I have Harbison’s warning echoing in my mind as I set out on my next batch of conference presentations and related research projects. Once again I seem to have stumbled back into some pretty dark, ruinous labyrinths. The challenge will be to treat these awkward places and subjects necessarily with some respect and sensitivity, but also to find some way to say something new and non-local about them. I need to simultaneously lift the roof off and leave it on.

Here’s what I’ve signed up for:

March 2018: “Law in Ruins: searching for law in empty spaces”. Keynote presentation for the Institute of Australian Geographers – Legal Geography Study Group (at University of Canberra).
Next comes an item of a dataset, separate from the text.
amorphous SiO₂ with 4.1 OH/nm², reaction [C2H3O2]* + MoO2Br2 → Br* + [C2H3O2]MoO2Br at a full inhibitor layer of acetic acid (bound by AcOH + OH* → C2H3O2* + H2O; 3.4 per nm²), surface cell area 1.45 nm², p = 10 Pa by transition-state theory on ωB97M-V//r²SCAN+rVV10 (remark: not checked against measurements; a higher saddle may lie on the way; an unconfirmed saddle; one patch of a glass that a learned potential made; the by-product is still bonded; the slab has a lower form; with estimated vibrations) => log10 of the net rate per site in s⁻¹, ignoring competing reactions (250 °C) -9.3, log10 of the net rate per site in s⁻¹, ignoring competing reactions (400 °C) -7.5, log10 of the net rate per site in s⁻¹, ignoring competing reactions (550 °C) -6.2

Here I’ll be presenting on the role and methods of the ‘spatial detective’, as a follow up my 2015 article with Antonia Layard of that name. Specifically, I’ll be looking at how law is implicated in the formation and replication of new types of places, how that place-forming function is shaped at local level by the perceptions (and feelings) of site managers, how law and materiality intersect and what happens when a place starts to die – how does law face the prospect of its own ruination?

April 2018: “Grubbing out the Führerbunker: Ruination, demolition and Berlin’s difficult subterranean heritage”. This abstract has been accepted for the ‘Difficult Heritage’ conference being held in York in April:

For a few short months in 1987, the ruined remains of Hitler’s Berlin bunker complex were quietly excavated by construction workers grubbing out its subsurface structures and in-filling its voids to enable the erection of a new East German apartment block and its associated grounds. Successive earlier attempts at erasure of this infamous site, had achieved only partial success, for mass concrete is difficult destroy, and even more-so when it lies underground. To this day portions of the complex remain inaccessible but extant beneath Berlin. This article will explore the implications of the slow, faltering physical erasure of this structure by drawing together conceptual insights from across the diverse fields of urban history and hauntology (Ladd 1997), the management/demolition of ‘difficult heritage’ (Macdonald 2010, Sniekers & Reijnders 2011), the political geographies of subterranea (Wiezman 2007, Bridge 2013, Elden 2013, Graham 2016) and studies of the material and symbolic fate of bunkers (Beck 2011, Bennett 2011, Klinke 2015, Bennett 2017). In particular, the analysis will use and develop scholarship on modern ruins in order to consider the slower-than-might-have-been-expected death of the bunker via Bartolini’s (2013, 2015) investigation of the differential rates of semantic and material decomposition of Fascist subterranean ruins in Rome and Moshenka’s (2010) work on the eruptive potentiality of the sudden resurfacing of buried (both literally and metaphorically) wartime artefacts and structures.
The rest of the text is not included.